Figure 9.4 shows a RAID 5 configuration. The application issues a single write request that consists of data in buffers 1, 2, and 3. This data ends up on different disks. RAID 5 also computes a parity that encompasses all three buffers, and this parity (P1) is written to yet another disk that is different from the disk where data buffers 1, 2, and 3 are written. Similarly, data buffers 4, 5, and 6 are written to different disks, and the parity corresponding to these buffers is called P2; buffers 7, 8, and 9 are also written to different disks, and the parity corresponding to these buffers is called P3; and so on. Note that unlike RAID 3, the parity is also sprayed across different disks and not confined to a single disk.
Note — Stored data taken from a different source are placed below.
Calculated properties

- Ti(0001) with adsorbed H2S and no other surface species or termination layer, coverage 0.84 × 10¹⁴ cm⁻², molecular state: r2SCAN+rVV10 (remark: the slab's magnetism is unchecked; the slab's magnetism is probably much exaggerated; at best metastable, as a reacted form is lower in r2SCAN+rVV10; some Bader basins are ill defined) total Bader charge summed over the adsorbate atoms, net of nuclear charge -0.53 e
- BMe3 adsorbed on hydroxylated monoclinic ZrO2(-111), with 4.5 bridging OH per nm², coverage 0.75 × 10¹⁴ cm⁻², molecular state: r2SCAN+rVV10 (remark: a bond of the surface opens) total Bader charge summed over the adsorbate atoms, net of nuclear charge -0.01 e, ΔE_vac on adsorption 0.04 eV
- Ti(CH3CH(CH3)OH)(CH3CH(CH3)O)N adsorbed on N/Ti-terminated TiN(100): rev-vdW-DF2 q_Bader(ads) -0.24 e, change in work function due to adsorption of one adsorbate per 1.34 nm² -0.43 eV, wavenumber of the stiffest harmonic adsorbate mode 3020 1/cm
- Al(tBu)3 adsorbed on bare Cu(111), coverage 0.67 per nm², intact: r2SCAN+rVV10 total Bader charge summed over the adsorbate atoms, net of nuclear charge -0.09 e, adsorbate-induced work function change -0.39 eV
- benzotriazole adsorbed on Ir(111), with a quarter layer of O in fcc hollows (2×2), coverage 0.98 per nm², intact: r2SCAN+rVV10 total Bader charge summed over the adsorbate atoms, net of nuclear charge 0.12 e, adsorbate-induced work function change -1.56 eV
- CHCHCHCHCHO on the (0001) surface of cobalt: rev-vdW-DF2 q_Bader(ads) -1.16 e, change in work function due to adsorption of one adsorbate per 0.85 nm² -0.62 eV, wavenumber of the stiffest harmonic adsorbate mode 3056 1/cm
- SiBrN(CH3)2/C54-TiSi2(111) (Si-terminated): rev-vdW-DF2 q_Bader(ads) -0.41 e, change in work function due to adsorption of one adsorbate per 1.36 nm² -0.56 eV, wavenumber of the stiffest harmonic adsorbate mode 3009 1/cm
- SiHMe3 adsorbed on bare β-Ga2O3(010), coverage 0.73 × 10¹⁴ cm⁻², molecular state: r2SCAN+rVV10 (remark: the surface is metastable, as it has a lower form; at best metastable, as a reacted form is lower in r2SCAN+rVV10) total Bader charge summed over the adsorbate atoms, net of nuclear charge 0.15 e, ΔE_vac on adsorption -0.93 eV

RAID 5 offers a good balance between performance and data protection. With RAID 5, read operations can be handled in parallel by multiple disks. Write operations typically involve at least two disks ”one for data and one for parity. RAID 5 is the most commonly used scheme in practice. RAID 5 requires the use of at least three drives. It also requires some effort to rebuild when a drive goes bad and needs to be replaced .

9.1.7 Dual-Level RAID

Dual-level RAID is also sometimes referred to as hybrid RAID . Dual-level RAID schemes combine the basic RAID implementations in different ways, attempting to preserve and build on the advantages, while minimizing the drawbacks. We will look briefly at RAID 10, RAID 30, and RAID 50.

As shown in Figure 9.5, RAID 10 combines RAID 0 and RAID 1 features. Data is written in stripes to two different disks, while each of these disks is mirrored. This is also called striping of mirrored arrays . RAID 10 requires a minimum of four disks, but it can tolerate the failure of two disks without data availability being affected. RAID 10 is fairly popular because it provides redundancy and high performance but is also simple to implement.

RAID 30 combines RAID 0 and RAID 3 features (see Figure 9.6). With RAID 30, data stripes across different disks (RAID 0) and a dedicated parity disk. This is also referred to as striping of dedicated parity arrays . RAID 30 requires a minimum of six disks to implement and can tolerate the loss of two disks, one per array. RAID 30 is typically used when the data consists of large files that are accessed sequentially ”for example, in video streaming.

As shown in Figure 9.7, RAID 50 combines RAID 0 and RAID 5 features. With RAID 50, data stripes across different disks as in RAID 0, and parity is written to all the disks involved in a round-robin fashion, as in RAID 5. This is referred to as striping of nondedicated or distributed parity arrays . RAID 50 needs a minimum of six disks and can tolerate failure of up to two disks, one per array. Unlike RAID 30, RAID 50 is geared toward data files that are relatively small.

Some RAID controllers have the capability to act as multiple SCSI identifiers; that is, a single RAID controller can use multiple SCSI identifiers. The RAID controller also supports the concept of multiple LUNs per SCSI device, or multi- LUN support .